I try to compile the CUDA code with dynamic parallelism
__global__ void kernel_parent(int *a, int n, int N){
cudaStream_t s1, s2;
int tid = blockIdx.x * blockDim.x + threadIdx.x;
dim3 block(BLOCKSIZE, 1, 1);
dim3 grid( (n + BLOCKSIZE - 1)/BLOCKSIZE, 1, 1);
kernel_simple<<< grid, block, 0, s1 >>> (a, n, N, n);
}
When I compile the code, I got the following error:
dynamic_parallelism.cu:21:9: error: reference to __global__ function 'kernel_simple' in __global__ function
kernel_simple<<< grid, block, 0, s1 >>> (a, n, N, n);
I assume that the code we’d need to generate for kernel launches on the GPU side is not all that different from what we already do on the host, so making it work should not be particularly hard. That said, I’ve seen virtually no demand for this feature, so it’s not a high priority.
Setup: clang-14, using the above commands by @drcut to compile the program.
I am new to clang, and trying to get a hang of it. I wanted to compile some CUDA programs that have dynamic parallelism so that I can do changes using LLVM IR.
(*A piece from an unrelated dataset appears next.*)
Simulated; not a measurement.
{"series": "Capture at the (-1/-2) level of v_Si in 4H-SiC, alone and with a neighbouring defect", "what_changes": "the neighbour", "about": "These values are gathered from the members' own records, and the series may have further members that aren't given here. A pair of members is compared in the methods that have both. The methods disagree on it if two put it in opposite orders, each by more than any stated margin, and it's otherwise too close to tell if one is within that margin. Signs are counted likewise. A percentage is null where the mean size is within the margin. Agreement between methods doesn't show that they're right.", "quantities": [{"quantity": "the level above the valence band, in eV", "methods_and_checks": ["DFT, in supercells of 120 to 224 sites, with the screened hybrid HSE06, r²SCAN with 1/ε∞ of exact exchange (DD-r²SCAN), the middle-range hybrid HISS and plain r²SCAN. Each has its own band edges and its own curves, along the line between the two charges' minima. A small v is a vacancy. HSE06's levels passed their lab check, missing 55 measured ones, mostly in Si, Ge and GaN, by 0.13 eV on average (10% of the gap), while HISS's and r²SCAN's failed it. HSE06's differences within a host missed by 0.14 eV, nearly their own mean size, its only three in oxides were about 0.4 eV too shallow, and no gate oxide or silicon nitride was checked."], "members": [{"member": "v_Si", "note": "It lies on the quasi-cubic site of Si. Its own record has further notes.", "HSE06": 2.39, "DD-r²SCAN": 2.56, "HISS": 2.74, "r²SCAN": 2.0}, {"member": "v_C–v_Si", "note": "It lies on the quasi-cubic site of C and the quasi-cubic site of Si. Its own record has further notes.", "HSE06": 2.35, "DD-r²SCAN": 2.54, "HISS": 2.74, "r²SCAN": 1.99}, {"member": "v_Si–v_Si", "note": "It lies on the quasi-cubic site of Si and the quasi-cubic site of Si. Its own record has further notes.", "HSE06": 1.77, "DD-r²SCAN": 1.83, "HISS": 2.09, "r²SCAN": 1.29}, {"member": "B_Si–v_Si", "note": "It lies on the hexagonal site of Si and the hexagonal site of Si. Its own record has further notes.", "HSE06": 1.76, "DD-r²SCAN": 1.93, "HISS": 2.2, "r²SCAN": 1.38}, {"member": "O_C–v_Si", "note": "It lies on the hexagonal site of C and the quasi-cubic site of Si. Its own record has further notes.", "HSE06": 2.32, "DD-r²SCAN": 2.51, "HISS": 2.7, "r²SCAN": 1.98}, {"member": "F_C–v_Si", "note": "It lies on the hexagonal site of C and the quasi-cubic site of Si. Its own record has further notes.", "HSE06": 2.76, "DD-r²SCAN": 2.83, "HISS": 3.09, "r²SCAN": 2.32}, {"member": "P_C–v_Si", "note": "It lies on the hexagonal site of Si and the quasi-cubic site of C. Its own record has further notes.", "HSE06": 2.64, "DD-r²SCAN": 2.64, "HISS": 2.69, "r²SCAN": 2.16}], "agreement": {"margin": 0.03, "all methods": {"on_each_member's_sign": {"agree": 7, "disagree": 0}, "on_each_pair's_order": {"agree": 14, "disagree": 2, "too_close_to_tell": 5}}, "DD-r²SCAN against HSE06": {"on_each_member's_sign": {"agree": 7, "disagree": 0}, "on_each_pair's_order": {"agree": 18, "disagree": 0, "too_close_to_tell": 3}, "mean_difference": 0.121, "mean_absolute_difference_as_percent_of_the_mean_size": 5.3, "mean_absolute_difference_in_changes_between_members_as_percent_of_their_mean_size": 19.3}, "HISS against HSE06": {"on_each_member's_sign": {"agree": 7, "disagree": 0}, "on_each_pair's_order": {"agree": 15, "disagree": 2, "too_close_to_tell": 4}, "mean_difference": 0.323, "mean_absolute_difference_as_percent_of_the_mean_size": 14.1, "mean_absolute_difference_in_changes_between_members_as_percent_of_their_mean_size": 28.3}, "r²SCAN against HSE06": {"on_each_member's_sign": {"agree": 7, "disagree": 0}, "on_each_pair's_order": {"agree": 17, "disagree": 0, "too_close_to_tell": 4}, "mean_difference": -0.41, "mean_absolute_difference_as_percent_of_the_mean_size": 17.9, "mean_absolute_difference_in_changes_between_members_as_percent_of_their_mean_size": 15.0}}}, {"quantity": "the mean of the two charges' relaxation energies, in eV", "methods_and_checks": ["DFT, in supercells of 120 to 224 sites, with the screened hybrid HSE06, r²SCAN with 1/ε∞ of exact exchange (DD-r²SCAN), the middle-range hybrid HISS and plain r²SCAN. Each has its own band edges and its own curves, along the line between the two charges' minima. A small v is a vacancy. These missed their lab check: 20 in HSE06, mostly in GaN, were too large by 0.17 eV on average (53% of their mean), as an offset and not a factor, though changes within a host were good to 28%."], "members": [{"member": "v_Si", "note": "It lies on the quasi-cubic site of Si. Its own record has further notes.", "HSE06": 0.33, "DD-r²SCAN": 0.36, "HISS": 0.42, "r²SCAN": 0.28}, {"member": "v_C–v_Si", "note": "It lies on the quasi-cubic site of C and the quasi-cubic site of Si. Its own record has further notes.", "HSE06": 0.34, "DD-r²SCAN": 0.37, "HISS": 0.44, "r²SCAN": 0.27}, {"member": "v_Si–v_Si", "note": "It lies on the quasi-cubic site of Si and the quasi-cubic site of Si. Its own record has further notes.", "HISS": 0.57}, {"member": "B_Si–v_Si", "note": "It lies on the hexagonal site of Si and the hexagonal site of Si. Its own record has further notes.", "HSE06": 0.23, "DD-r²SCAN": 0.24, "HISS": 0.27, "r²SCAN": 0.21}, {"member": "O_C–v_Si", "note": "It lies on the hexagonal site of C and the quasi-cubic site of Si. Its own record has further notes.", "HSE06": 0.37, "DD-r²SCAN": 0.4, "HISS": 0.46, "r²SCAN": 0.32}, {"member": "F_C–v_Si", "note": "It lies on the hexagonal site of C and the quasi-cubic site of Si. Its own record has further notes.", "HSE06": 0.58, "DD-r²SCAN": 0.64, "HISS": 0.69, "r²SCAN": 0.54}, {"member": "P_C–v_Si", "note": "It lies on the hexagonal site of Si and the quasi-cubic site of C. Its own record has further notes.", "HSE06": 0.54, "DD-r²SCAN": 0.53, "HISS": 0.95, "r²SCAN": 0.45}], "agreement": {"margin": 0.03, "all methods": {"on_each_member's_sign": {"agree": 6, "disagree": 0}, "on_each_pair's_order": {"agree": 12, "disagree": 1, "too_close_to_tell": 2}}, "HSE06 against HISS": {"on_each_member's_sign": {"agree": 6, "disagree": 0}, "on_each_pair's_order": {"agree": 12, "disagree": 1, "too_close_to_tell": 2}, "mean_difference": -0.14, "mean_absolute_difference_as_percent_of_the_mean_size": 26.0, "mean_absolute_difference_in_changes_between_members_as_percent_of_their_mean_size": 45.4}, "DD-r²SCAN against HISS": {"on_each_member's_sign": {"agree": 6, "disagree": 0}, "on_each_pair's_order": {"agree": 12, "disagree": 1, "too_close_to_tell": 2}, "mean_difference": -0.115, "mean_absolute_difference_as_percent_of_the_mean_size": 21.4, "mean_absolute_difference_in_changes_between_members_as_percent_of_their_mean_size": 47.5}, "r²SCAN against HISS": {"on_each_member's_sign": {"agree": 6, "disagree": 0}, "on_each_pair's_order": {"agree": 12, "disagree": 1, "too_close_to_tell": 2}, "mean_difference": -0.193, "mean_absolute_difference_as_percent_of_the_mean_size": 35.9, "mean_absolute_difference_in_changes_between_members_as_percent_of_their_mean_size": 54.4}}}, {"quantity": "the classical barrier to capturing an electron, in eV, where the level is in the gap and the curves give one under 2.5", "methods_and_checks": ["DFT, in supercells of 120 to 224 sites, with the screened hybrid HSE06, r²SCAN with 1/ε∞ of exact exchange (DD-r²SCAN), the middle-range hybrid HISS and plain r²SCAN. Each has its own band edges and its own curves, along the line between the two charges' minima. A small v is a vacancy. These missed their lab check: half of 16 in HSE06 were 0.12 to 2.3 eV where the measured activation energy is under 0.09, so a high one doesn't show that the real capture is slow."], "members": [{"member": "v_Si", "note": "It lies on the quasi-cubic site of Si. Its own record has further notes. HSE06's rests on an extended curve.", "HSE06": 0.2, "HISS": 0.13, "r²SCAN": 0.08}, {"member": "v_C–v_Si", "note": "It lies on the quasi-cubic site of C and the quasi-cubic site of Si. Its own record has further notes.", "HSE06": 0.13, "DD-r²SCAN": 0.23, "HISS": 0.15, "r²SCAN": 0.08}, {"member": "v_Si–v_Si", "note": "It lies on the quasi-cubic site of Si and the quasi-cubic site of Si. Its own record has further notes."}, {"member": "B_Si–v_Si", "note": "It lies on the hexagonal site of Si and the hexagonal site of Si. Its own record has further notes.", "HSE06": 1.5, "DD-r²SCAN": 1.96, "HISS": 1.64, "r²SCAN": 1.22}, {"member": "O_C–v_Si", "note": "It lies on the hexagonal site of C and the quasi-cubic site of Si. Its own record has further notes.", "HSE06": 0.11, "DD-r²SCAN": 0.19, "HISS": 0.14, "r²SCAN": 0.05}, {"member": "F_C–v_Si", "note": "It lies on the hexagonal site of C and the quasi-cubic site of Si. Its own record has further notes.", "HSE06": 0.01, "DD-r²SCAN": 0.02, "HISS": 0.0, "r²SCAN": 0.02}, {"member": "P_C–v_Si", "note": "It lies on the hexagonal site of Si and the quasi-cubic site of C. Its own record has further notes.", "HSE06": 0.0, "DD-r²SCAN": 0.04, "HISS": 0.01, "r²SCAN": 0.0}], "agreement": {"margin": 0.03, "all methods": {"on_each_member's_sign": {"agree": 4, "disagree": 0, "too_close_to_tell": 2}, "on_each_pair's_order": {"agree": 10, "disagree": 0, "too_close_to_tell": 5}}, "HISS against HSE06": {"on_each_member's_sign": {"agree": 4, "disagree": 0, "too_close_to_tell": 2}, "on_each_pair's_order": {"agree": 11, "disagree": 0, "too_close_to_tell": 4}, "mean_difference": 0.02, "mean_absolute_difference_as_percent_of_the_mean_size": 14.4, "mean_absolute_difference_in_changes_between_members_as_percent_of_their_mean_size": 14.6}, "r²SCAN against HSE06": {"on_each_member's_sign": {"agree": 4, "disagree": 0, "too_close_to_tell": 2}, "on_each_pair's_order": {"agree": 10, "disagree": 0, "too_close_to_tell": 5}, "mean_difference": -0.0833, "mean_absolute_difference_as_percent_of_the_mean_size": 26.7, "mean_absolute_difference_in_changes_between_members_as_percent_of_their_mean_size": 22.5}, "DD-r²SCAN against HSE06": {"on_each_member's_sign": {"agree": 3, "disagree": 0, "too_close_to_tell": 2}, "on_each_pair's_order": {"agree": 8, "disagree": 0, "too_close_to_tell": 2}, "mean_difference": 0.138, "mean_absolute_difference_as_percent_of_the_mean_size": 39.4, "mean_absolute_difference_in_changes_between_members_as_percent_of_their_mean_size": 30.8}}}, {"quantity": "the classical barrier to capturing a hole, in eV, where the level is in the gap and the curves give one under 2.5", "methods_and_checks": ["DFT, in supercells of 120 to 224 sites, with the screened hybrid HSE06, r²SCAN with 1/ε∞ of exact exchange (DD-r²SCAN), the middle-range hybrid HISS and plain r²SCAN. Each has its own band edges and its own curves, along the line between the two charges' minima. A small v is a vacancy. These missed their lab check: half of 16 in HSE06 were 0.12 to 2.3 eV where the measured activation energy is under 0.09, so a high one doesn't show that the real capture is slow."], "members": [{"member": "v_Si", "note": "It lies on the quasi-cubic site of Si. Its own record has further notes. HSE06's is over 2.5."}, {"member": "v_C–v_Si", "note": "It lies on the quasi-cubic site of C and the quasi-cubic site of Si. Its own record has further notes. HSE06's is over 2.5."}, {"member": "v_Si–v_Si", "note": "It lies on the quasi-cubic site of Si and the quasi-cubic site of Si. Its own record has further notes."}, {"member": "B_Si–v_Si", "note": "It lies on the hexagonal site of Si and the hexagonal site of Si. Its own record has further notes. HSE06's is over 2.5.", "r²SCAN": 1.8}, {"member": "O_C–v_Si", "note": "It lies on the hexagonal site of C and the quasi-cubic site of Si. Its own record has further notes. HSE06's is over 2.5."}, {"member": "F_C–v_Si", "note": "It lies on the hexagonal site of C and the quasi-cubic site of Si. Its own record has further notes. HSE06's is not found, as the level stops moving.", "HISS": 2.07}, {"member": "P_C–v_Si", "note": "It lies on the hexagonal site of Si and the quasi-cubic site of C. Its own record has further notes. HSE06's is over 2.5."}]}]}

In case of dynamic parallelism, the “<<<>>>” gets lowered to few API calls, cudaGetParameterBuffer and cudaLaunchDevice.
cudaLaunchDevice takes a function pointer of a global function (kernel_simple in above example).
I manually converted the <<<>>> syntax to the above API calls, but got the same error — clang does not allow even referring the pointers.
Say, if this error was disabled, is the NVPTX backend capable of generating valid PTX code?
Can you provide pointers where I can start taking a look (at source code), to see what is present to support hose-side launches?